▸ ACTIVITY
Use the page on the novel Las tierras arrasadas to answer these questions.
1. How many pages does the novel have?
2. Which publisher is listed for the Italian rights?
3. Who is named as the translator whose "Miltonic register" is praised?

[SOURCE DOCUMENT Boundary: Start]

Las tierras arrasadas
Emiliano Monge

NOVEL | 2015 | 352 pages

* WINNER OF THE ELENA PONIATOWSKA IBEROAMERICAN PRIZE 2016 *

In the depths of the forest and of the night, car lights turn on and a group of immigrants are attacked by another group of men and women, and left hostage to the homeland they live in and their own stories. This is how this road novel begins, crossing through a nation where humans are reduced to smuggled goods, where violence is the stage where all the stories take place and where Emiliano Monge pierces into the essence of a savage Latin America. Through the kidnappers and the massive bundle of immigrants whose individuality falls into pieces, Monge leaves horror and solitude bare, and also the loyalty and hope that beat in the human heart. Las tierras arrasadas ambitiously tells the holocaust of the 21st century but also a love story between Estela and Epitafio, leaders of the group of kidnappers. A story of high stylistic voltage and shuddering pace, where fiction and reality – testimonies of immigrants who make up the interludes in the novel – weave an unexpected mosaic that is moving, disturbing and impossible to forget.

RIGHTS: spanish PENGUIN RANDOM HOUSE | english (world) SCRIBE | french PHILIPPE REY | italian LA NUOVA FRONTIERA | dutch WERELDBIBLIOTHEEK

I am sure that there is no piece of journalism that honors the voices of the migrants as much as this novel does. A writing that confronts. Poetry in the carrion.
— Lydia Cacho
Reading Emiliano Monge is tuning in to a secret poetry. This novel is the paradigm of a new narrative—cathartic, direct, vital, without beating around the bush.
— Berna González Harbour, Babelia
A painful and fatal chant, Las tierras arrasadas magnificently sheds light on the thousands of nameless immigrants cast on the roads. Chilling and brutal, [the book] is a compendium of humanity in search for a better life.
— Ariane Singer, Le Monde
Monge followed the track of the kidnapped, tortured and assassinated migrants, with enough compassion as to allow them to talk, or rather moan, without refusing the other truth, the one that sets the novelist apart from the journalist. Assuming that Evil is human, the author narrates not so much the back-and-forths of the victims, dead or alive, whose souls have been torn away, but of the kidnappers, traffickers of human beings, a man and woman willing to suffer through a tragic love story while they kill. In the sea of books I have read about the hell endured by migrants, about the fierce Mexico that they cross amidst of the narco wars, I suspect that Las tierras arrasadas is one that will survive.
— Christopher Domínguez Michael, El Universal
In an odyssey of relentless human cruelty, Emiliano Monge, one of the many linguistically adroit writers currently at work in what is an exciting era for Mexican fiction, spares no one. That he can succeed in generating any sympathy for his frenetic lovers is entirely due to the ferocious eloquence of his prose, which has been magnificently well served by translator Frank Wynne’s Miltonic register. Filtered through a wry, if urgent, continuous present tense, it conveys the inhumanity of the jungle and desert landscapes … Monge’s realist, deadly topical fiction is a weighty metaphor for our world gone mad. His characters, however depraved, often reveal traces of empathy, self-doubt, even suppressed horror.

[SOURCE DOCUMENT Boundary: End]
[SUPPLIED RECORDS Boundary: Start]

Relaxed surfaces of Ba2Cu2HfSe5 (C2/m)

Miller indices refer to the conventional cell with roughly a = 14.1 Å, b = 4.1 Å, c = 9.6 Å, beta = 115.8°. A slab's termination, or an adsorbate's site, needn't be the most stable one. Unless it was free, the lattice is the bulk crystal's, which may come from another functional.

A (10-1) slab (6 Ba, 6 Cu, 3 Hf and 15 Se atoms), relaxed in r2SCAN:
30
Lattice="4.1146 0 0 0 13.1877 0 0 0 29.4208" pbc="T T F"
Cu 0 6.458 8.412
Se 0 4.134 8.648
Se 2.057 7.571 8.617
Se 2.057 11.869 9.841
Hf 2.057 5.199 10.08
Ba 0 1.039 10.159
Ba 0 9.492 10.371
Se 2.057 3.006 11.615
Se 0 6.38 11.626
Cu 0 4.084 12.293
Cu 2.057 11.923 12.266
Se 2.057 9.635 13.194
Se 0 12.918 13.253
Ba 2.057 6.466 14.446
Se 0 4.084 14.71
Hf 0 10.678 14.71
Ba 2.057 1.702 14.975
Se 0 8.438 16.167
Se 2.057 11.72 16.227
Cu 0 4.084 17.128
Cu 2.057 9.432 17.155
Se 0 1.787 17.795
Se 2.057 5.161 17.806
Ba 0 11.864 19.05
Hf 2.057 2.969 19.341
Ba 0 7.128 19.262
Se 2.057 9.486 19.58
Se 2.057 0.597 20.804
Se 0 4.034 20.773
Cu 0 1.71 21.009

A (31-1) slab (8 Ba, 8 Cu, 4 Hf and 20 Se atoms), relaxed in r2SCAN:
40
Lattice="9.3408 0 0 3.5531 8.6824 0 0 0 27.3452" pbc="T T F"
Se 3.25 2.31 8.444
Se 7.362 6.809 8.547
Cu 2.576 0.097 8.601
Ba 4.717 5.123 8.608
Se 3.827 8.623 9.06
Se 7.612 3.033 9.278
Ba 9.851 8.556 9.374
Hf 10.163 2.448 9.473
Se 10.791 5.277 9.503
Cu 8.392 5.206 10.093
Cu 3.451 2.505 10.876
Ba 5.781 7.548 11.626
Se 4.423 4.611 11.737
Se 4.72 0.746 11.997
Se 1.252 2.447 11.998
Hf 11.138 5.247 12.113
Se 8.487 5.566 12.516
Se 11.772 7.814 12.478
Ba 7.193 2.576 12.58
Cu 9.478 7.664 13.202
Cu 4.394 5.106 14.143
Ba 3.126 1.511 14.765
Se 5.385 7.204 14.83
Se 2.1 4.956 14.867
Hf 12.075 7.524 15.232
Se 9.067 1.641 15.348
Se 5.599 3.342 15.348
Se 9.449 8.159 15.609
Ba 8.091 5.222 15.72
Cu 6.868 1.582 16.47
Cu 5.48 7.564 17.253
Se 3.081 7.493 17.842
Hf 9.497 1.64 17.872
Ba 4.021 4.214 17.971
Se 2.706 1.055 18.067
Se 10.045 4.147 18.285
Cu 7.743 3.991 18.744
Ba 9.155 7.647 18.738
Se 6.51 5.961 18.798
Se 7.069 1.778 18.901

A (51-3) slab (10 Ba, 10 Cu, 5 Hf and 25 Se atoms), relaxed in r2SCAN:
50
Lattice="9.3408 0 0 -0.0719 12.4789 0 0 0 25.3981" pbc="T T F"
Se 7.767 8.662 7.813
Se 0.587 11.878 8.011
Ba 4.099 0.08 8.085
Se 5.373 2.899 8.066
Cu 7.85 10.893 8.489
Se 3.365 9.563 8.605
Ba 7.35 5.3 8.726
Hf 0.788 9.084 8.853
Se 1.031 6.511 9.228
Cu 3.177 7.375 9.251
Cu 6.629 2.072 9.957
Se 9.011 2.784 10.072
Ba 3.04 3.636 10.13
Se 6.61 12.09 10.069
Hf 0.027 0.167 10.441
Se 4.822 6.193 10.372
Cu 2.568 10.504 10.745
Se 2.67 0.489 10.928
Ba 6.308 8.877 10.87
Se 0.237 9.9 11.233
Se 5.817 2.948 12.21
Se 8.141 6.079 12.292
Ba 2.131 6.913 12.38
Cu 5.836 5.36 12.452
Hf 8.435 3.387 12.699
Se 3.728 9.626 12.699
Cu 1.692 1.413 12.946
Ba 5.325 12.339 13.018
Se 8.728 0.694 13.106
Se 1.712 3.825 13.188
Se 7.219 9.352 14.165
Se 4.858 6.284 14.47
Ba 1.149 10.375 14.528
Cu 4.888 8.748 14.654
Se 2.706 0.58 15.026
Hf 7.502 6.606 14.957
Ba 4.488 3.137 15.269
Se 7.858 3.989 15.326
Se 0.847 7.161 15.329
Cu 0.9 4.701 15.441
Cu 4.279 11.877 16.147
Se 6.497 0.262 16.17
Hf 6.668 10.168 16.545
Ba 0.178 1.473 16.672
Se 4.091 9.689 16.793
Cu 8.947 8.359 16.909
Se 2.155 3.874 17.332
Ba 3.43 6.693 17.313
Se 6.869 7.374 17.387
Se 9.03 10.59 17.585

A (111) slab (8 Ba, 8 Cu, 4 Hf and 20 Se atoms), relaxed in r2SCAN:
40
Lattice="7.3586 0 0 2.8484 10.0383 0 0 0 29.8093" pbc="T T F"
Se 6.417 3.669 8.366
Se 4.217 0.649 8.521
Ba 2.13 4.038 9.358
Se 7.978 6.83 9.502
Cu 8.386 9.128 9.729
Ba 5.209 8.502 9.982
Hf 5.718 1.954 10.076
Cu 6.287 5.153 10.298
Se 7.082 0.068 11.212
Se 4.313 5.902 11.564
Se 3.766 2.421 11.709
Se 7.386 3.666 11.979
Ba 8.673 6.684 12.647
Cu 5.219 0.737 12.784
Se 6.458 8.959 12.916
Hf 5.179 4.031 13.344
Cu 4.969 7.144 13.594
Ba 1.491 1.184 13.773
Se 2.748 4.34 14.701
Se 5.8 1.88 14.868
Se 3.165 8.185 14.942
Se 6.217 5.725 15.108
Ba 7.474 8.881 16.036
Cu 3.996 2.92 16.215
Hf 3.786 6.034 16.465
Se 2.507 1.106 16.893
Cu 3.747 9.328 17.026
Ba 7.651 3.38 17.162
Se 8.938 6.398 17.83
Se 5.199 7.644 18.1
Se 4.652 4.163 18.245
Se 9.241 9.997 18.597
Cu 2.678 4.912 19.511
Hf 3.248 8.111 19.733
Ba 3.757 1.563 19.828
Cu 0.579 0.936 20.08
Se 0.987 3.234 20.307
Ba 6.835 6.027 20.451
Se 4.749 9.415 21.288
Se 2.549 6.396 21.444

[SUPPLIED RECORDS Boundary: End]

▸ TASK OUTPUT
1. 352 pages
2. La Nuova Frontiera
3. Frank Wynne